Study text:
BEGIN

The description stack deals with a wide range of technologies that describe Web services in order to facilitate their common use for business process modeling and workflow choreography in B2B collaborations. The discovery stack deals with technologies that allow for directory, discovery, and inspection services. The wire stack consists of technologies that provide the steam for the runtime engines of Web services.
Figure 2 breaks these stacks into their subcomponents. Many of the available Web services technologies can be mapped to these stacks, although not all stacks have a corresponding specification or technology.
The list below shows the various functional areas of the Web services technology space. This list is not comprehensive, but it does cover most of the available technologies.
B2B collaboration
- Process modeling and orchestration
In the remainder of this article, I'll address each of the functional categories of Web services technology and discuss the standards that apply.

END

Instructions to follow: According to the article on Web services technologies, which stack deals with technologies that allow for directory, discovery, and inspection services?

Data to examine:
BEGIN

Relaxed surfaces of AlCrO3 (P63/mmc)

Miller indices refer to the conventional cell with roughly a = 3.1 Å, c = 11.5 Å. A slab's termination, or an adsorbate's site, needn't be the most stable one. Unless it was free, the lattice is the bulk crystal's, which may come from another functional.

A (0001) slab (8 Al, 8 Cr and 24 O atoms), relaxed in r2SCAN with the first 16 atoms held:
40
Lattice="5.3059 0 0 0 6.1094 0 0 0 24.0293" pbc="T T F"
Al 3.542 0.005 11.05
Al 0.889 1.523 11.05
O 4.429 1.533 11.05
O 1.776 3.049 11.05
Al 3.542 3.06 11.05
Al 0.889 4.577 11.05
O 4.429 4.587 11.05
O 1.776 6.104 11.05
O 3.541 0.009 12.98
O 0.888 1.518 12.98
O 3.541 3.064 12.98
O 0.888 4.573 12.98
Cr 2.653 1.538 13.969
Cr 0 3.044 13.969
Cr 2.653 4.592 13.969
Cr 0 6.099 13.969
O 1.754 0.036 7.299
O 4.407 1.492 7.299
O 1.754 3.09 7.299
O 4.407 4.546 7.299
Cr 0.011 0.032 8.098
Cr 2.664 1.495 8.098
Cr 0.011 3.087 8.098
Cr 2.664 4.55 8.098
O 0.89 1.542 9.168
O 3.543 3.04 9.168
O 0.89 4.597 9.168
O 3.543 6.094 9.168
O 1.788 0.005 15.072
O 4.441 1.522 15.072
O 1.788 3.06 15.072
O 4.441 4.577 15.072
Al 1.789 -0.001 16.827
Al 4.442 1.528 16.827
Al 1.789 3.054 16.827
Al 4.442 4.583 16.827
O 3.556 0.001 17.301
O 0.903 1.527 17.301
O 3.556 3.055 17.301
O 0.903 4.581 17.301

A (10-11) slab (32 Al, 32 Cr and 96 O atoms), relaxed in r2SCAN:
160
Lattice="6.1094 0 0 0 23.9538 0 0 0 24.6283" pbc="T T F"
Cr 4.569 0.045 7.248
Cr 3.068 12.022 7.248
O 5.987 1.124 7.387
O 3.179 1.161 7.376
O 1.555 8.494 7.417
O 4.555 8.501 7.42
O 1.65 13.101 7.387
O 4.457 13.137 7.376
O 3.081 20.478 7.42
O 6.082 20.47 7.417
O 0.01 5.954 7.7
O 3.066 6.051 7.72
O 1.518 17.93 7.7
O 4.571 18.028 7.72
Al 3.056 7.847 7.847
Al 4.581 19.824 7.847
Al 0.001 8.641 8.07
Al 1.526 20.617 8.07
Cr 4.631 5.147 8.413
Cr 1.499 5.151 8.416
Cr 0.029 17.128 8.416
Cr 3.006 17.124 8.413
O 3.062 10.786 8.615
O 4.575 22.763 8.615
Al 0 2.118 8.78
Al 3.068 2.143 8.78
O 0.009 10.343 8.798
Al 1.528 14.095 8.78
Al 4.568 14.12 8.78
O 1.518 22.32 8.798
O 0.016 3.861 9.037
O 3.056 3.881 9.024
O 1.512 15.838 9.037
O 4.581 15.857 9.024
O 1.536 1.717 9.608
O 6.1 13.694 9.608
O 4.587 1.765 9.666
O 3.047 7.82 9.743
O 3.05 13.742 9.666
O 4.59 19.797 9.743
O 6.103 7.82 9.769
Cr 1.523 10.875 9.839
Cr 4.614 10.884 9.838
O 1.534 19.797 9.769
Cr 0.005 22.851 9.839
Cr 3.022 22.861 9.838
O 1.518 5.637 10.299
O 4.572 5.635 10.296
O 0.01 17.614 10.299
O 3.065 17.612 10.296
Al 1.526 7.613 10.588
Al 4.57 7.615 10.587
Al 0.001 19.59 10.588
Al 3.067 19.592 10.587
Cr 3.046 4.508 10.993
Cr 6.102 4.503 11.005
O 0.016 11.607 10.964
O 3.065 11.622 10.981
Cr 1.535 16.479 11.005
Cr 4.59 16.485 10.993
O 1.512 23.584 10.964
O 4.572 23.599 10.981
O 1.528 9.497 11.184
O 4.551 9.5 11.18
O 0 21.474 11.184
O 3.086 21.477 11.18
Al 1.522 1.466 11.4
Al 4.577 1.459 11.425
Al 0.005 13.443 11.4
Al 3.06 13.436 11.425
O 1.522 3.359 11.688
O 4.572 3.364 11.709
O 0.006 15.336 11.688
O 3.065 15.341 11.709
O 0.003 1.296 12.3
O 3.04 1.293 12.298
O 1.542 7.166 12.331
O 4.579 7.164 12.329
Cr 3.039 10.227 12.313
Cr 6.094 10.209 12.316
O 1.524 13.272 12.3
O 4.597 13.27 12.298
O 3.058 19.141 12.329
O 6.095 19.143 12.331
Cr 1.543 22.186 12.316
Cr 4.597 22.204 12.313
O 0.01 5.095 12.92
O 3.061 5.101 12.941
O 1.517 17.072 12.92
O 4.576 17.078 12.941
Al 0.005 7.001 13.205
Al 3.06 6.994 13.23
Al 1.522 18.977 13.205
Al 4.577 18.971 13.23
O 1.496 10.936 13.45
O 4.582 10.939 13.445
O 0.031 22.913 13.45
O 3.054 22.916 13.445
Cr 1.536 3.951 13.636
Cr 4.59 3.957 13.625
O 0.01 8.814 13.649
Cr 3.047 15.934 13.625
Cr 6.101 15.928 13.636
O 1.517 20.791 13.649
O 3.07 8.829 13.665
O 4.567 20.806 13.665
Al 0.012 0.845 14.043
Al 3.056 0.846 14.042
Al 1.515 12.822 14.043
Al 4.581 12.823 14.042
O 0.01 2.825 14.334
O 3.065 2.822 14.33
O 1.517 14.802 14.334
O 4.572 14.799 14.33
Cr 1.56 9.552 14.791
Cr 4.577 9.562 14.79
Cr 3.059 21.539 14.79
Cr 6.077 21.529 14.791
O 1.535 0.639 14.886
O 4.589 0.639 14.86
O 3.048 12.616 14.86
O 6.102 12.616 14.886
O 3.046 6.743 15.022
O 6.105 6.694 14.964
O 1.532 18.671 14.964
O 4.591 18.719 15.022
O 1.526 4.579 15.606
O 4.567 4.599 15.592
O 0.001 16.556 15.606
O 3.07 16.575 15.592
Al 1.514 6.317 15.849
Al 4.583 6.341 15.849
O 3.064 10.094 15.832
Al 0.013 18.294 15.849
Al 3.054 18.318 15.849
O 4.573 22.07 15.832
O 0.007 9.65 16.015
O 1.52 21.627 16.015
Cr 3.084 3.308 16.213
Cr 6.061 3.313 16.216
Cr 1.576 15.289 16.216
Cr 4.553 15.285 16.213
Al 3.056 11.796 16.559
Al 4.581 23.773 16.559
Al 1.526 0.612 16.782
Al 0.001 12.589 16.782
O 1.516 2.408 16.91
O 4.573 2.506 16.929
O 0.011 14.385 16.91
O 3.064 14.483 16.929
O 4.705 7.335 17.243
O 1.5 11.935 17.209
O 4.609 11.943 17.212
O 2.932 19.311 17.243
O 0.027 23.912 17.209
O 3.028 23.92 17.212
O 1.403 7.299 17.253
O 0.124 19.276 17.253
Cr 0.013 8.414 17.381
Cr 1.514 20.391 17.381

A (11-20) slab (16 Al, 16 Cr and 48 O atoms), relaxed in r2SCAN:
80
Lattice="5.3059 0 0 0 11.6794 0 0 0 24.9894" pbc="T T F"
O 4.211 1.095 7.101
O 0.932 2.92 7.125
O 4.212 4.745 7.102
O 1.094 6.935 7.102
O 4.374 8.76 7.125
O 1.095 10.584 7.101
Al 4.528 2.92 7.247
Al 0.778 8.76 7.247
Cr 2.653 0 7.361
Cr 2.653 5.84 7.36
Cr 0 0 8.585
Al 1.777 2.92 8.613
Cr 0 5.84 8.584
Al 3.529 8.76 8.613
O 1.745 0.963 8.708
O 3.524 2.92 8.742
O 1.745 4.877 8.708
O 3.561 6.803 8.708
O 1.782 8.76 8.742
O 3.561 10.717 8.708
Cr 2.653 0 10.248
O 4.438 0.975 10.177
O 0.911 2.92 10.185
Al 4.447 2.92 10.213
O 4.438 4.864 10.177
Cr 2.653 5.84 10.247
O 0.868 6.815 10.177
Al 0.859 8.759 10.213
O 4.395 8.759 10.185
O 0.868 10.704 10.177
Cr 0 0 11.704
O 1.771 0.989 11.742
Al 1.789 2.92 11.715
O 3.559 2.92 11.74
O 1.771 4.851 11.742
Cr 0 5.84 11.704
O 3.535 6.828 11.742
O 1.747 8.76 11.74
Al 3.517 8.76 11.715
O 3.535 10.691 11.742
O 4.424 0.989 13.247
O 0.906 2.92 13.25
O 4.424 4.851 13.247
O 0.882 6.828 13.247
O 4.4 8.76 13.25
O 0.882 10.691 13.247
Cr 2.653 0 13.286
Al 4.442 2.92 13.274
Cr 2.653 5.84 13.285
Al 0.864 8.76 13.274
Cr 0 0 14.742
Cr 0 5.84 14.742
O 1.785 0.975 14.812
Al 1.794 2.92 14.776
O 3.564 2.92 14.804
O 1.785 4.864 14.812
O 3.521 6.815 14.812
O 1.742 8.759 14.804
Al 3.512 8.759 14.776
O 3.521 10.704 14.812
O 0.871 2.92 16.248
O 4.435 8.76 16.248
O 4.398 0.963 16.281
O 4.398 4.877 16.281
O 0.908 6.803 16.281
O 0.908 10.717 16.281
Cr 2.653 0 16.405
Al 4.43 2.92 16.377
Cr 2.653 5.84 16.405
Al 0.876 8.76 16.377
Cr 0 0 17.629
Cr 0 5.84 17.629
Al 1.875 2.92 17.742
Al 3.431 8.76 17.742
O 1.558 1.095 17.888
O 3.585 2.92 17.865
O 1.559 4.745 17.887
O 3.747 6.935 17.887
O 1.721 8.76 17.865
O 3.748 10.584 17.888

A (10-10) slab (16 Al, 16 Cr and 48 O atoms), relaxed in r2SCAN:
80
Lattice="6.1094 0 0 0 11.6794 0 0 0 25.7908" pbc="T T F"
O 1.542 8.76 7.09
O 4.597 8.76 7.09
Al 0.015 8.76 7.768
Al 3.069 8.76 7.768
O 0.024 6.71 8.13
O 3.079 6.71 8.13
O 0.024 10.809 8.13
O 3.079 10.809 8.13
Cr 1.552 5.898 8.871
Cr 4.607 5.898 8.871
Cr 1.552 11.621 8.871
Cr 4.607 11.621 8.871
O 0.021 1.2 9.633
O 3.076 1.2 9.633
O 0.021 4.639 9.633
O 3.076 4.639 9.633
O 3.052 8.76 9.695
O 6.107 8.76 9.695
Al 0.021 2.92 10.06
Al 3.076 2.92 10.06
Al 1.525 8.76 10.48
Al 4.58 8.76 10.48
O 1.524 6.703 10.645
O 4.579 6.703 10.645
O 1.524 10.816 10.645
O 4.579 10.816 10.645
O 1.549 2.92 10.931
O 4.603 2.92 10.931
Cr 3.053 0.07 11.552
Cr 6.108 0.07 11.552
Cr 3.053 5.77 11.552
Cr 6.108 5.77 11.552
O 1.526 8.76 12.251
O 4.581 8.76 12.251
O 1.523 0.991 12.561
O 4.577 0.991 12.561
O 1.523 4.848 12.561
O 4.577 4.848 12.561
Al 1.529 2.92 12.683
Al 4.584 2.92 12.683
Al 3.053 8.76 13.108
Al 6.108 8.76 13.108
O 0.005 6.831 13.23
O 3.059 6.831 13.23
O 0.005 10.688 13.23
O 3.059 10.688 13.23
O 0.001 2.92 13.54
O 3.056 2.92 13.54
Cr 1.529 5.909 14.238
Cr 4.584 5.909 14.238
Cr 1.529 11.61 14.238
Cr 4.584 11.61 14.238
O 3.033 8.76 14.86
O 6.088 8.76 14.86
O 0.003 0.864 15.146
O 3.058 0.864 15.146
O 0.003 4.976 15.146
O 3.058 4.976 15.146
Al 0.002 2.92 15.311
Al 3.057 2.92 15.311
Al 1.506 8.76 15.731
Al 4.561 8.76 15.731
O 1.53 2.92 16.096
O 4.584 2.92 16.096
O 1.506 7.04 16.158
O 4.561 7.04 16.158
O 1.506 10.479 16.158
O 4.561 10.479 16.158
Cr 3.03 0.058 16.919
Cr 6.085 0.058 16.919
Cr 3.03 5.782 16.919
Cr 6.085 5.782 16.919
O 1.503 0.871 17.661
O 4.558 0.871 17.661
O 1.503 4.969 17.661
O 4.558 4.969 17.661
Al 1.513 2.92 18.023
Al 4.567 2.92 18.023
O 3.04 2.92 18.701
O 6.095 2.92 18.701

A (21-30) slab (24 Al, 24 Cr and 72 O atoms), relaxed in r2SCAN:
120
Lattice="8.0918 0 0 0 11.6794 0 0 0 26.6139" pbc="T T F"
O 6.314 2.99 7.136
O 2.378 7.618 7.241
O 0.125 1.119 7.511
O 0.158 4.81 7.534
Al 7.932 2.974 7.569
Cr 1.595 6.071 7.855
Cr 1.645 0.074 7.974
O 3.34 2.887 8.047
O 3.205 10.629 8.031
Al 3.29 8.852 8.119
Al 5.063 2.883 8.28
O 5.2 0.954 8.524
O 5.162 4.926 8.603
O 4.883 8.41 8.565
Cr 6.847 0.15 8.782
O 0.418 10.53 8.827
Cr 6.868 5.672 8.875
O 0.363 6.961 8.996
O 0.574 2.944 9.224
Al 0.558 8.757 9.233
Al 2.3 3.152 9.352
O 2.311 5.061 9.404
O 2.259 0.881 9.531
O 2.239 8.706 9.607
Cr 4.021 11.616 9.681
Cr 4.159 5.841 9.903
O 5.755 10.645 10.02
O 5.742 2.916 10.082
Al 5.705 8.707 10.057
O 5.855 6.765 10.231
O 7.494 0.919 10.443
Al 7.448 2.89 10.459
O 7.526 4.864 10.506
O 7.458 8.771 10.512
Cr 1.143 5.893 10.84
Cr 1.135 11.62 10.823
O 2.844 2.955 11.044
O 2.878 6.834 11.22
Al 2.894 8.742 11.22
O 2.854 10.641 11.156
O 4.578 0.927 11.41
Al 4.583 2.845 11.384
O 4.602 4.847 11.502
O 4.641 8.723 11.494
Cr 6.309 11.619 11.757
Cr 6.368 5.816 11.87
O 8.037 2.891 12.124
O 8.057 10.655 12.144
O 8.082 6.826 12.18
Al 8.064 8.747 12.187
O 1.689 0.956 12.404
Al 1.694 2.914 12.386
O 1.69 4.862 12.434
O 1.711 8.746 12.562
Cr 3.449 5.826 12.827
Cr 3.433 11.652 12.761
O 5.151 2.89 13.071
O 5.156 10.656 13.098
O 5.194 6.787 13.19
Al 5.203 8.719 13.156
O 6.884 0.947 13.424
Al 6.876 2.88 13.457
O 6.922 4.816 13.516
O 6.927 8.73 13.543
Cr 0.537 11.665 13.787
Cr 0.554 5.812 13.853
O 2.275 2.907 14.052
O 2.298 6.796 14.21
Al 2.293 8.754 14.228
O 2.297 10.702 14.18
O 3.997 0.987 14.434
Al 4.015 2.907 14.427
O 4.021 4.815 14.47
O 4.041 8.731 14.49
Cr 5.71 11.655 14.744
Cr 5.77 5.78 14.857
O 7.438 2.884 15.12
O 7.477 10.687 15.112
O 7.5 6.767 15.203
Al 7.496 8.684 15.23
O 1.109 0.994 15.394
Al 1.092 2.903 15.394
O 1.133 4.802 15.458
O 1.143 8.795 15.57
Cr 2.844 0.053 15.774
Cr 2.852 5.78 15.791
O 4.621 2.931 16.101
O 4.552 10.703 16.108
O 4.585 6.758 16.171
Al 4.631 8.73 16.155
O 6.224 0.925 16.383
O 6.337 8.756 16.531
Al 6.374 2.868 16.557
O 6.324 4.805 16.594
Cr 7.92 0.002 16.711
Cr 8.057 5.776 16.933
O 1.748 2.866 17.007
O 1.728 6.721 17.083
O 1.675 10.901 17.21
Al 1.687 8.991 17.262
Al 3.428 2.918 17.381
O 3.413 8.784 17.39
O 3.624 1.122 17.618
Cr 5.211 11.512 17.738
O 3.568 4.69 17.787
Cr 5.231 5.99 17.832
O 7.196 2.571 18.049
O 6.916 10.766 18.011
O 6.878 6.794 18.09
Al 7.016 8.723 18.334
Al 0.697 3.013 18.495
O 0.782 4.789 18.583
Cr 2.342 5.914 18.64
O 0.647 8.727 18.567
Cr 2.392 0.231 18.759
Al 4.147 8.814 19.045
O 3.861 6.959 19.103
O 3.829 10.649 19.08
O 1.609 1.778 19.373
O 5.765 8.829 19.478

A (0001) slab (16 Al, 16 Cr and 48 O atoms), relaxed in r2SCAN:
80
Lattice="6.1094 0 0 0 10.6119 0 0 0 25.9594" pbc="T T F"
O 4.505 7.214 6.557
O 1.353 7.926 6.836
O 5.887 10.385 6.895
O 3.058 9.717 7.015
Al 5.982 7.195 7.327
Al 3.108 7.868 7.292
Al 1.295 9.762 7.346
Al 4.41 0.054 7.773
O 3.4 1.254 8.821
O 3.053 7.112 8.948
O 6.095 6.905 9.032
O 0.019 1.474 9.129
O 1.51 4.194 9.069
O 4.599 4.188 9.08
O 1.469 9.565 9.132
O 4.612 9.544 9.184
Cr 3.062 5.018 9.95
Cr 4.645 2.424 9.959
Cr 1.506 2.462 9.959
Cr 6.107 5.03 9.992
Cr 1.535 7.772 10.112
Cr 4.577 7.77 10.134
Cr 0.012 10.45 10.201
Cr 3.068 10.416 10.166
O 0.04 3.304 11.003
O 3.062 3.291 10.959
O 1.547 6.007 10.989
O 4.558 6.002 10.995
O 1.569 0.706 11.087
O 4.569 0.679 11.121
O 0.015 8.616 11.118
O 3.048 8.635 11.114
Al 0.015 3.324 12.907
Al 3.068 3.318 12.88
O 1.544 4.213 12.918
O 4.595 4.216 12.91
Al 1.536 5.985 12.905
Al 4.591 5.988 12.917
Al 1.536 0.682 13.042
O 0.01 1.562 12.98
O 3.062 1.559 13.001
O 0.007 6.865 12.958
O 3.064 6.867 12.98
O 1.54 9.522 13.049
O 4.599 9.519 13.042
Al 4.591 0.679 13.054
Al 0.013 8.624 13.08
Al 3.07 8.63 13.052
O 3.069 3.31 14.841
O 6.103 3.329 14.845
O 1.514 5.985 14.839
O 4.624 6.012 14.873
O 1.503 0.697 14.964
O 4.601 0.701 14.97
O 0.008 8.597 15
O 3.095 8.61 14.956
Cr 1.522 2.464 15.826
Cr 4.59 2.466 15.847
Cr 0.014 5.11 15.794
Cr 3.067 5.144 15.759
Cr 1.59 7.73 16
Cr 4.561 7.768 16
Cr 0.008 10.324 16.01
Cr 3.052 10.336 15.968
O 1.557 4.238 16.775
O 4.524 4.26 16.827
O 3.074 6.78 16.83
O 3.041 1.599 16.927
O 1.545 9.494 16.879
O 4.565 9.5 16.89
O 6.107 1.806 17.011
O 0.345 6.56 17.138
Al 1.355 5.36 18.186
Al 2.928 1.889 18.632
Al 4.349 4.456 18.614
Al 0.053 2.562 18.668
O 0.003 4.411 18.944
O 4.408 2.62 19.123
O 2.832 5.079 19.064
O 1.45 1.908 19.403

END

Exercise result: The discovery stack.